Social Injustice: The Prints of William Gropper will be on display Oct. 15 to Dec. 9 at the Daura Gallery with an opening reception Oct. 16 from 4 – 5:30 p.m.
This exhibition of more than 50 works, primarily lithographs, includes works on the subjects of the miseries of poverty and unemployment, middle-class materialism, lawmakers and law enforcers, the garment district, and racial discrimination.
Gropper was born in New York City in 1897 to Jewish immigrants from Romania and the Ukraine. Gropper’s interest in art started in childhood with chalk drawings. Later, his talents earned him a scholarship to the New York School of Fine and Applied Arts.

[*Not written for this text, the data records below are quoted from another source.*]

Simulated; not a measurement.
{"formula": "Ta3Al", "space_group": "Cmcm", "property": "Bader charges", "method": {"name": "r²SCAN, with Bader's analysis of the density", "program": "our DFT code", "known_error": "In our tests on over 100 crystals, our DFT code's and VASP's mean charges of an element differed by 0.01 e in the median, and by about 0.3 e at most, in perchlorates, where our DFT code's match a calculation with all the electrons."}, "notes": ["Sites are numbered by element in the order of the structure's list, and are given only where an element's atoms differ by 0.05 e or more.", "A Bader charge is not an oxidation state: in a salt it's usually smaller, and in an alloy it also counts how the atoms share the space.", "Our own script averages the atoms' charges, and gives any maximum of the density on a bond between two like atoms of a non-metal or metalloid to those atoms.", "Electrons between the atoms, as in an electride, count as an atom's unless the density has a maximum there.", "The values leave out spin–orbit coupling."], "caution": "The crystal's structure or ground state is in some doubt; see the notes after the results.", "structure": {"cell": {"a": 6.216, "b": 9.56, "c": 4.668}, "sites": [["Ta", "4c", 0, 0.1337, 0.25], ["Ta", "8g", 0.2387, 0.3926, 0.25], ["Al", "4c", 0, 0.6579, 0.25]], "relaxed_in": "r²SCAN", "starting_structure": "a calculated one from the Alexandria database"}, "values": {"mean_charges_e": {"Ta": -0.04, "Al": 0.11}, "charges_of_unlike_sites_e": {"Ta1": 0.04, "Ta2": -0.07}, "mean_basin_volumes_Å3": {"Ta": 18.6, "Al": 13.7}}, "ground_state": {"method": "r²SCAN", "program": "our DFT code", "energy_above_hull_meV_per_atom": 38, "magnetic_order": "none"}, "notes_on_the_results": {"notes": ["The remaining notes are on the crystal's structure and ground state.", "Learned potentials relaxed some other structures of this formula and put them higher, and DFT didn't calculate them, so one may still be lower."]}, "run_times": {"this_property": ["Our DFT code, r²SCAN single point with Bader charges (8 atoms, 672 k-points): 41 s on 4 vCPUs (AMD EPYC)."]}}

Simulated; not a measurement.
{"formula": "Sr2PN3", "space_group": "Cmcm", "property": "spin–orbit splittings at the band edges", "method": {"name": "r²SCAN with spin–orbit coupling", "program": "dft", "known_error": "In our tests on 11 semiconductors with no atom heavier than tellurium, r²SCAN's split-off energies were typically 5% under the measured ones (in Carrier and Wei, arXiv:cond-mat/0403409), while its gaps are usually too narrow, and its spin splittings have had only one test against measurement (Sakano et al., arXiv:1205.3005)."}, "notes": ["The bands, and so the gap, were made self-consistent with spin–orbit coupling, with no atom moved.", "The crystal has an inversion, which with time reversal keeps every level twofold, so no band's spins are split.", "Coordinates of k are in the reciprocal axes of the conventional cell.", "The remaining notes are on the crystal's structure and ground state.", "The gap in r²SCAN is typically 20 to 30% too narrow, by our tests."], "caution": "The crystal's structure or ground state is in some doubt; see the notes after the results.", "values": {"r²SCAN_gap_without_the_coupling_eV": 2.07, "r²SCAN_gap_with_the_coupling_eV": 2.07, "valence_top_at": "zone-boundary point k = (0.5, 0.5, 0)", "conduction_bottom_at": "Γ", "valence_spin_splitting_meV": 0, "valence_spin_splitting_coefficient_α_eV_Å": 0, "conduction_spin_splitting_meV": 0, "conduction_spin_splitting_coefficient_α_eV_Å": 0}, "structure": {"cell": {"a": 11.311, "b": 5.995, "c": 5.348}, "sites": [["Sr", "8g", 0.149, 0.2711, 0.25], ["P", "4c", 0, 0.8291, 0.25], ["N", "4a", 0, 0, 0], ["N", "8g", 0.1256, 0.697, 0.25]], "relaxed_in": "r²SCAN", "starting_structure": "a guess, made by putting other elements into another crystal's structure, and relaxing or resizing it with learned potentials"}, "ground_state": {"method": "r²SCAN", "program": "dft", "energy_above_hull_meV_per_atom": 96, "magnetic_order": "none"}, "notes_on_the_results": {"notes": ["Without the coupling, neither edge is a threefold level that lies clear of the other bands, so no split-off energy is given.", "The remaining notes are on the crystal's structure and ground state.", "The crystal lies 96 meV per atom above another structure of this formula, one built by analogy with a form of Ca₂PN₃, in space group Cmce."]}, "run_times": {"this_property": ["r²SCAN+SOC single point with band energies (12 atoms, 48 k-points, with a search for the band edges over many further k-points): 13 s on 16 vCPUs (AMD EPYC)."]}}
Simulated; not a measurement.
{"formula": "La2Se3", "space_group": "P2_1/m", "property": "spin–orbit splittings at the band edges", "method": {"name": "r²SCAN with spin–orbit coupling", "program": "dft", "known_error": "In our tests on 11 semiconductors with no atom heavier than tellurium, r²SCAN's split-off energies were typically 5% under the measured ones (in Carrier and Wei, arXiv:cond-mat/0403409), while its gaps are usually too narrow, and its spin splittings have had only one test against measurement (Sakano et al., arXiv:1205.3005)."}, "notes": ["The bands, and so the gap, were made self-consistent with spin–orbit coupling, with no atom moved.", "The crystal has an inversion, which with time reversal keeps every level twofold, so no band's spins are split."], "caution": "The crystal's structure or ground state is in some doubt; see the notes after the results.", "structure": {"cell": {"a": 8.346, "b": 4.262, "c": 8.511, "beta": 93.17}, "sites": [["La", "2e", 0.1878, 0.25, 0.1428], ["La", "2e", 0.2642, 0.25, 0.617], ["Se", "2e", 0.4853, 0.25, 0.3277], ["Se", "2e", 0.8214, 0.25, 0.1089], ["Se", "2e", 0.8829, 0.25, 0.6223]], "relaxed_in": "r²SCAN+rVV10", "starting_structure": "a calculated one from the Alexandria database"}, "values": {"r²SCAN_gap_without_the_coupling_eV": 1.09, "r²SCAN_gap_with_the_coupling_eV": 1.06, "valence_top_at": "Γ", "conduction_bottom_at": "Γ", "valence_spin_splitting_meV": 0, "valence_spin_splitting_coefficient_α_eV_Å": 0, "conduction_spin_splitting_meV": 0, "conduction_spin_splitting_coefficient_α_eV_Å": 0}, "measured": ["Measured on La2Se3 (I-43d): band gap 2.3 eV."], "ground_state": {"method": "r²SCAN+rVV10", "program": "dft", "energy_above_hull_meV_per_atom": 76, "magnetic_order": "none"}, "notes_on_the_results": {"notes": ["Without the coupling, neither edge is a threefold level that lies clear of the other bands, so no split-off energy is given.", "The remaining notes are on the crystal's structure and ground state.", "The crystal lies 76 meV per atom above another structure of this formula, one built by analogy with a form of Pm₂Se₃, in space group Pnma.", "At its size, the gap in r²SCAN+rVV10 is typically 20 to 40% too narrow, by our tests, and can be under half the real one."]}, "run_times": {"this_property": ["r²SCAN single point, 2 runs (10 atoms): 7 s (36 k-points) and 18 s (144 k-points) on 4 vCPUs (AMD EPYC).", "r²SCAN single point with band energies (10 atoms, 36 k-points, bands at 92 k-points): 10 s on 16 vCPUs (AMD EPYC).", "r²SCAN single point with band energies (10 atoms, 36 k-points, bands at 11 k-points): 8 s on 4 vCPUs (AMD EPYC).", "r²SCAN+SOC single point with band energies (10 atoms, 36 k-points, with a search for the band edges over many further k-points): 13 s on 16 vCPUs (Intel Xeon).", "Together these used 8.3 vCPU-minutes."]}}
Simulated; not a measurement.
{"formula": "BiTiAsO5", "space_group": "P-1", "property": "Bader charges", "method": {"name": "r²SCAN+rVV10, with Bader's analysis of the density", "program": "our DFT code", "known_error": "In our tests on over 100 crystals, our DFT code's and VASP's mean charges of an element differed by 0.01 e in the median, and by about 0.3 e at most, in perchlorates, where our DFT code's match a calculation with all the electrons."}, "notes": ["Sites are numbered by element in the order of the structure's list, and are given only where an element's atoms differ by 0.05 e or more.", "A Bader charge is not an oxidation state: in a salt it's usually smaller, and in an alloy it also counts how the atoms share the space.", "Our own script averages the atoms' charges, and gives any maximum of the density on a bond between two like atoms of a non-metal or metalloid to those atoms.", "The values leave out spin–orbit coupling.", "The remaining notes are on the crystal's structure and ground state.", "Without spin–orbit coupling, a wide gap in r²SCAN+rVV10 of an oxide of Bi is typically within about 10% of the measured edge of absorption."], "caution": "The crystal's structure or ground state is in some doubt; see the notes after the results.", "structure": {"cell": {"a": 5.085, "b": 6.708, "c": 7.444, "alpha": 69.3, "beta": 77.16, "gamma": 70.77}, "sites": [["Bi", "2i", 0.0667, 0.1798, 0.2544], ["Ti", "2i", 0.348, 0.1609, 0.6421], ["As", "2i", 0.3179, 0.6083, 0.1881], ["O", "2i", 0.0458, 0.8285, 0.2552], ["O", "2i", 0.2241, 0.3817, 0.3764], ["O", "2i", 0.2727, 0.949, 0.5059], ["O", "2i", 0.3967, 0.3892, 0.7142], ["O", "2i", 0.4817, 0.9325, 0.8399]], "relaxed_in": "r²SCAN+rVV10", "starting_structure": "a calculated one from the Open Quantum Materials Database"}, "values": {"mean_charges_e": {"Bi": 1.96, "Ti": 2.32, "As": 1.79, "O": -1.21}, "charges_of_unlike_sites_e": {"O1": -1.25, "O2": -1.25, "O3": -1.24, "O4": -1.21, "O5": -1.11}, "mean_basin_volumes_Å3": {"Bi": 20.8, "Ti": 7.1, "As": 15.7, "O": 13.6}}, "ground_state": {"method": "r²SCAN+rVV10", "program": "our DFT code", "energy_above_hull_meV_per_atom": 73, "magnetic_order": "none"}, "notes_on_the_results": {"notes": ["The remaining notes are on the crystal's structure and ground state.", "Started from a learned potential's guess instead, DFT relaxes the crystal into another form, with space group P-1 and 13.48 Å³ per atom, which is 25 meV per atom lower, and which the energy above the hull doesn't count."]}, "run_times": {"this_property": ["Our DFT code, r²SCAN+rVV10 single point with Bader charges (16 atoms, 192 k-points): 20 s on 16 vCPUs (AMD EPYC)."]}}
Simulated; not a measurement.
{"formula": "Ge5Si11", "space_group": "Cm", "property": "Bader charges", "method": {"name": "r²SCAN, with Bader's analysis of the density", "program": "our DFT code", "known_error": "In our tests on over 100 crystals, our DFT code's and VASP's mean charges of an element differed by 0.01 e in the median, and by about 0.3 e at most, in perchlorates, where our DFT code's match a calculation with all the electrons."}, "notes": ["Sites are numbered by element in the order of the structure's list, and are given only where an element's atoms differ by 0.05 e or more.", "A Bader charge is not an oxidation state: in a salt it's usually smaller, and in an alloy it also counts how the atoms share the space.", "Our own script averages the atoms' charges, and gives any maximum of the density on a bond between two like atoms of a non-metal or metalloid to those atoms."], "values": {"mean_charges_e": {"Ge": -0.26, "Si": 0.12}, "charges_of_unlike_sites_e": {"Ge1": -0.29, "Ge2": -0.29, "Ge3": -0.28, "Ge4": -0.19, "Ge5": -0.36, "Ge6": -0.36, "Ge7": -0.29, "Ge8": -0.28, "Ge9": -0.1, "Ge10": -0.2, "Si1": 0.1, "Si2": 0.17, "Si3": 0.02, "Si4": 0.1, "Si5": 0.17, "Si6": 0.02, "Si7": 0.02, "Si8": 0.18, "Si9": 0.08, "Si10": 0.19, "Si11": 0.02, "Si12": 0.08, "Si13": 0.29, "Si14": 0.2, "Si15": 0.09, "Si16": 0.09, "Si17": 0.28, "Si18": 0.08, "Si19": 0.09, "Si20": 0.08, "Si21": 0.03, "Si22": 0.26}, "mean_basin_volumes_Å3": {"Ge": 22.9, "Si": 20.0}}, "structure": {"cell": {"a": 27.809, "b": 3.895, "c": 13.492, "beta": 113.83}, "sites": [["Ge", "2a", 0, 0, 0], ["Ge", "2a", 0.028, 0, 0.3565], ["Ge", "2a", 0.1241, 0, 0.4375], ["Ge", "2a", 0.4036, 0, 0.1725], ["Ge", "2a", 0.528, 0, 0.6073], ["Ge", "2a", 0.6534, 0, 0.0443], ["Ge", "2a", 0.7478, 0, 0.6263], ["Ge", "2a", 0.7795, 0, 0.4808], ["Ge", "2a", 0.8702, 0, 0.0582], ["Ge", "2a", 0.9038, 0, 0.9169], ["Si", "2a", 0.0295, 0, 0.8557], ["Si", "2a", 0.1222, 0, 0.9321], ["Si", "2a", 0.1537, 0, 0.7935], ["Si", "2a", 0.1549, 0, 0.2944], ["Si", "2a", 0.2475, 0, 0.3697], ["Si", "2a", 0.2467, 0, 0.8731], ["Si", "2a", 0.279, 0, 0.2312], ["Si", "2a", 0.2797, 0, 0.7366], ["Si", "2a", 0.372, 0, 0.3137], ["Si", "2a", 0.3721, 0, 0.8071], ["Si", "2a", 0.4039, 0, 0.6694], ["Si", "2a", 0.497, 0, 0.7498], ["Si", "2a", 0.4976, 0, 0.2463], ["Si", "2a", 0.5304, 0, 0.1109], ["Si", "2a", 0.623, 0, 0.1881], ["Si", "2a", 0.6228, 0, 0.6863], ["Si", "2a", 0.6539, 0, 0.5482], ["Si", "2a", 0.7482, 0, 0.1236], ["Si", "2a", 0.7762, 0, 0.9805], ["Si", "2a", 0.8741, 0, 0.5619], ["Si", "2a", 0.9033, 0, 0.4206], ["Si", "2a", 0.9959, 0, 0.4966]], "relaxed_in": "r²SCAN", "starting_structure": "a calculated one from the Open Quantum Materials Database"}, "ground_state": {"method": "r²SCAN", "program": "our DFT code", "energy_above_hull_meV_per_atom": 7, "magnetic_order": "none"}, "notes_on_the_results": {"notes": ["The remaining notes are on the crystal's structure and ground state.", "At its size, the gap in r²SCAN is typically 20 to 40% too narrow, by our tests, and can be under half the real one."]}, "run_times": {"this_property": ["Our DFT code, r²SCAN single point with Bader charges (32 atoms, 80 k-points): 31 s on 16 vCPUs (AMD EPYC)."]}}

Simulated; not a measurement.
{"formula": "SiO2", "space_group": "P6/mcc", "property": "lattice thermal conductivity", "of": {"temperature_K": 300}, "method": {"name": "harmonic phonons by finite displacements in r²SCAN", "program": "Our DFT code for the forces and phonopy 4.13 for the interpolation, with our own scripts for the force constants and sums", "known_error": "In our tests of r²SCAN, 11 of 136 crystals with a measured structure had an imaginary mode, and in 7 crystals whose lowest mode was at 20i to 73i cm⁻¹, VASP's lay within 9 cm⁻¹ of it."}, "notes": ["The remaining notes are on the crystal's structure and ground state.", "The gap in r²SCAN is typically 20 to 30% too narrow, by our tests."], "caution": "Some of these results are doubtful; see the notes after them.", "structure": {"cell": {"a": 13.808, "c": 8.553}, "sites": [["Si", "24m", 0.1229, 0.4558, 0.1874], ["O", "12j", 0.3669, 0, 0.25], ["O", "12k", 0.2096, 0.4192, 0.25], ["O", "12k", 0.4202, 0.8404, 0.25], ["O", "12l", 0.1223, 0.4564, 0]], "relaxed_in": "r²SCAN", "starting_structure": "a calculated one from the Materials Project"}, "values": {"conductivity_W_per_m_K": null}, "ground_state": {"method": "r²SCAN", "program": "our DFT code", "energy_above_hull_meV_per_atom": 21, "magnetic_order": "none"}, "notes_on_the_results": {"notes": ["No conductivity was calculated, since the Boltzmann equation needs every phonon to be real.", "There are imaginary modes at 4 of the 4 wavevectors that were calculated. The lowest calculated mode is 66i cm⁻¹ at Γ. It has 99% of its kinetic energy on O. O moves furthest. So the crystal would distort at 0 K, unless zero-point motion prevents it. Heat can make such a structure stable, which harmonic phonons can't show.", "The remaining notes are on the crystal's structure and ground state.", "The crystal lies 21 meV per atom above another structure of this formula, a measured one (COD 9005017) in space group P3_221."]}, "run_times": {"this_property": ["Our DFT code, r²SCAN single point, 89 runs: from 18 s (72 atoms, 16 k-points) to 1.7 min (144 atoms, 8 k-points) on 16 vCPUs (AMD EPYC), summing to 91 min.", "Our DFT code, r²SCAN DFPT permittivity and Born charges with their ground state (72 atoms, 12 k-points, further k-points of its own for the field's response): 52 s on 16 vCPUs (AMD EPYC).", "phonopy, phonon spectrum and thermal properties from given force constants (72 atoms): 17 s on 4 vCPUs (AMD EPYC).", "phonopy, phonon density of states from given force constants (72 atoms): 6 s on 4 vCPUs (AMD EPYC).", "Together these used 25 vCPU-hours."]}}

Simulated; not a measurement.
{"formula": "La2Ir2Si", "space_group": "C2/c", "property": "plasma frequency and Fermi velocity", "method": {"name": "r²SCAN", "program": "The DFT code and BoltzTraP2 26.3.1", "known_error": "In our tests on 28 metals, its plasma frequencies missed the measured ones by 13% in the median and were mostly too high, most of all in the magnets Fe and FeSn, at 1.7 and 2.6 times the measured."}, "notes": ["BoltzTraP2 interpolated the bands from 690 irreducible k-points. The sums over the Fermi surface are at 300 K, without spin–orbit coupling. The plasma frequency is Drude's, unscreened. All electrons are taken to have one mean free path λ, which isn't calculated. Correlations that make electrons heavier are left out."], "structure": {"cell": {"a": 9.921, "b": 5.814, "c": 7.757, "beta": 103.7}, "sites": [["La", "8f", 0.1515, 0.1359, 0.1487], ["Ir", "8f", 0.1245, 0.3642, 0.5092], ["Si", "4e", 0, 0.598, 0.25]], "relaxed_in": "r²SCAN", "starting_structure": "a calculated one from the Alexandria database"}, "values": {"plasma_frequency_eV": 2.54, "rms_fermi_velocity_1e5_m_per_s": 3.0, "resistivity_times_mean_free_path_1e-16_ohm_m2": 24.2, "lowest_plasma_frequency_eV": 2.2, "highest_plasma_frequency_eV": 2.96, "resistivity_times_mean_free_path_along_best_axis_1e-16_ohm_m2": 18.4, "resistivity_times_mean_free_path_along_worst_axis_1e-16_ohm_m2": 31.2}, "ground_state": {"method": "r²SCAN", "program": "dft", "energy_above_hull_meV_per_atom": 56, "magnetic_order": "none"}, "notes_on_the_results": {"notes": ["The plasma frequency is 2.96 eV at 10° from c, 2.40 along b and 2.20 at 10° from the normal to the bc plane, with a root mean square of 2.54. On their own k-mesh, these sums have 0.60 states per eV and atom at the Fermi level.", "The resistivity times λ is 18.4 × 10⁻¹⁶ Ω m² at 11° from c, 26.8 along b and 31.2 at 11° from the normal to the bc plane, with a harmonic mean of 24.2."]}, "run_times": {"this_property": ["r²SCAN single point with band energies, 5 runs (10 atoms, 200 k-points): from 16 s (bands at 277 k-points) to 57 s (bands at 320 k-points) on 16 vCPUs, summing to 2.6 min.", "BoltzTraP2, band interpolation and Boltzmann transport, 3 runs (10 atoms, 5 bands): from 3 s (93 irreducible k-points) to 4 s (690 irreducible k-points) on 4 vCPUs (AMD EPYC), summing to 10 s.", "Together these used 42 vCPU-minutes."]}}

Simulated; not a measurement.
{"formula": "Ba2DyBiO6", "space_group": "Fm-3m", "property": "effective masses", "method": {"name": "r²SCAN without spin–orbit coupling or phonons, as the bare bands' conductivity masses, averaged over each edge's carriers at 300 K", "program": "Our DFT code and BoltzTraP2 26.3.1", "known_error": "We have no test with 4f electrons in the core, and in our tests against HSE06 with spin–orbit coupling, r²SCAN's mean masses were 8% off for the electrons of 12 semiconductors and 13% off for the holes of nine, which were mostly too light."}, "notes": ["The distance to the next band is the least at one k-point, among the states within 0.1 eV of the edge.", "Spin–orbit coupling on its heavy atoms can change the masses markedly.", "Real 4f levels, which are left out, can lie within the gap, and then take the place of a band edge.", "The remaining notes are on the crystal's structure and ground state.", "A real form can lie above another if it is made at high pressure or temperature. DFT can also misrank two forms, as r²SCAN puts rutile above anatase, and hcp Co above bcc.", "Dy is calculated as trivalent, with its 4f electrons held in the core, so their moment and levels are left out. Its PAW file is pslibrary's, regenerated with an added f projector that was set by agreement with VASP.", "The gap in r²SCAN is usually too narrow, but the 4f levels that are left out, above all Pr's and Tb's, can really lie inside a wide gap, and make the real one narrower still.", "The ground state's values with spin–orbit coupling are our DFT code's without it, plus the changes that VASP finds in r²SCAN, since our DFT code can't add it with our PAW files that hold 4f electrons in the core."], "structure": {"cell": {"a": 8.605}, "sites": [["Ba", "8c", 0.25, 0.25, 0.25], ["Dy", "4a", 0, 0, 0], ["Bi", "4b", 0.5, 0.5, 0.5], ["O", "24e", 0.2571, 0, 0]], "relaxed_in": "r²SCAN", "starting_structure": "a measured one from the Crystallography Open Database"}, "values": {"electron_mass_mₑ": 0.44, "electron_density_of_states_mass_mₑ": 0.68, "effective_density_of_conduction_states_at_300_K_per_cm3": 1.4e+19, "conduction_bottom_at": "Γ", "distance_to_the_next_conduction_band_eV": 2.4, "hole_mass_mₑ": 2.2, "hole_density_of_states_mass_mₑ": 7.3, "effective_density_of_valence_states_at_300_K_per_cm3": 5e+20, "valence_top_at": "Γ", "distance_to_the_next_valence_band_eV": 0.0}, "ground_state": {"method": "r²SCAN", "program": "our DFT code", "energy_above_hull_meV_per_atom": 6, "magnetic_order_without_4f_moments": "none"}, "notes_on_the_results": {"notes": ["Three bands meet at the valence top.", "The remaining notes are on the crystal's structure and ground state.", "The crystal lies 6 meV per atom above another structure of this formula, one built by analogy with a form of Ba₂TbBiO₆, in space group C2/m."]}, "run_times": {"this_property": ["Our DFT code, r²SCAN single point with band energies, 3 runs (10 atoms, 4×4×4 k-mesh): from 5 s (bands at 10 k-points) to 13 s (bands at 108 k-points) on 4 vCPUs (AMD EPYC), summing to 26 s.", "Our DFT code, r²SCAN single point with band energies, 3 runs (10 atoms, 4×4×4 k-mesh): from 9 s (bands at 244 k-points) to 15 s (bands at 320 k-points) on 16 vCPUs (AMD EPYC), summing to 35 s.", "BoltzTraP2, band interpolation and Boltzmann transport (10 atoms, 6 bands, 358 irreducible k-points): 15 s on 4 vCPUs (AMD EPYC).", "Together these used 12 vCPU-minutes."]}}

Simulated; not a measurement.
{"formula": "CsI4", "space_group": "P2_1/c", "property": "band gap", "method": {"name": "HSE06, without phonons or spin–orbit coupling, but for the values that name the coupling", "program": "dft", "known_error": "In our tests on 150 semiconductors to which it gave 1 to 4 eV, HSE06 missed the measured gap by 0.3 eV on average, and was up to about 1 eV too narrow in ionic ones."}, "notes": ["HSE06's band edges were sought on its k-mesh, at points where the ground state's bands lie at or near their edges, and where its own levels pointed to a narrower gap. So a place that symmetry doesn't fix is usually taken from those bands, and is only rough.", "The change that spin–orbit coupling makes to the gap is from HSE06 made self-consistent with it.", "HSE06's band edges weren't searched for again with the coupling, so its gap with that may really be narrower.", "In our tests on 16 gaps under 4 eV, HSE06 with the coupling was 0.2 eV narrower than measured on average, and it can be 1 eV narrower in an ionic crystal.", "Coordinates of k are in the reciprocal axes of the conventional cell."], "caution": "The crystal's structure or ground state is in some doubt; see the notes after the results.", "structure": {"cell": {"a": 10.138, "b": 8.904, "c": 11.125, "beta": 114.7}, "sites": [["Cs", "4e", 0.2244, 0.125, 0.3103], ["I", "4e", 0.0487, 0.6459, 0.9936], ["I", "4e", 0.172, 0.5175, 0.4547], ["I", "4e", 0.3815, 0.7097, 0.3928], ["I", "4e", 0.4409, 0.0963, 0.6833]], "relaxed_in": "r²SCAN+rVV10", "starting_structure": "a calculated one from the Materials Project"}, "values": {"band_gap_eV": 2.47, "gap_type": "indirect", "valence_top_at": "near k = (0, 0.36, 0)", "conduction_bottom_at": "zone-boundary point k = (0.5, 0, 0)", "least_direct_gap_eV": 2.51, "least_direct_gap_at": "near k = (0, 0.33, 0)", "band_gap_with_spin_orbit_eV": 2.29, "least_direct_gap_with_spin_orbit_eV": 2.32}, "ground_state": {"method": "r²SCAN+rVV10", "program": "dft", "energy_above_hull_meV_per_atom": 0, "band_gap_eV": 1.89, "band_gap_with_spin_orbit_eV": 1.73, "magnetic_order": "none"}, "notes_on_the_results": {"notes": ["The remaining notes are on the crystal's structure and ground state.", "The ground state's band edges weren't searched for again with spin–orbit coupling, so its gap with that may be too wide."]}, "run_times": {"this_property": ["HSE06 single point with band energies (20 atoms, 12 k-points, bands at 8 k-points): 80 s on 32 vCPUs (Intel Xeon).", "HSE06 single point with band energies (20 atoms, 6 k-points, bands at 5 k-points): 37 s on 32 vCPUs (AMD EPYC).", "HSE06+SOC single point with band energies (20 atoms, 6 k-points, bands at 5 k-points): 4.9 min on 32 vCPUs (AMD EPYC).", "Together these used 3.7 vCPU-hours."]}}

Like other Social Realist Artists of this period, Gropper was interested in social problems and humanitarian concerns. Injustices undoubtedly influenced the younger Gropper’s lifelong antipathy to capitalism.
He was a virulent critic of social injustices and the over-privileged, and made contributions to a vast array of communist publications. Though he was never a formal member of the Communist Party, Gropper’s work drew enough attention during the 1950s for him to be called before the House Un-American Activities Committee — providing motivation for a series of lithographs.
A trip to post-war Poland in 1948 provided Gropper with another inspiration; for each year thereafter he paid tribute to Holocaust victims through depictions of Jewish life.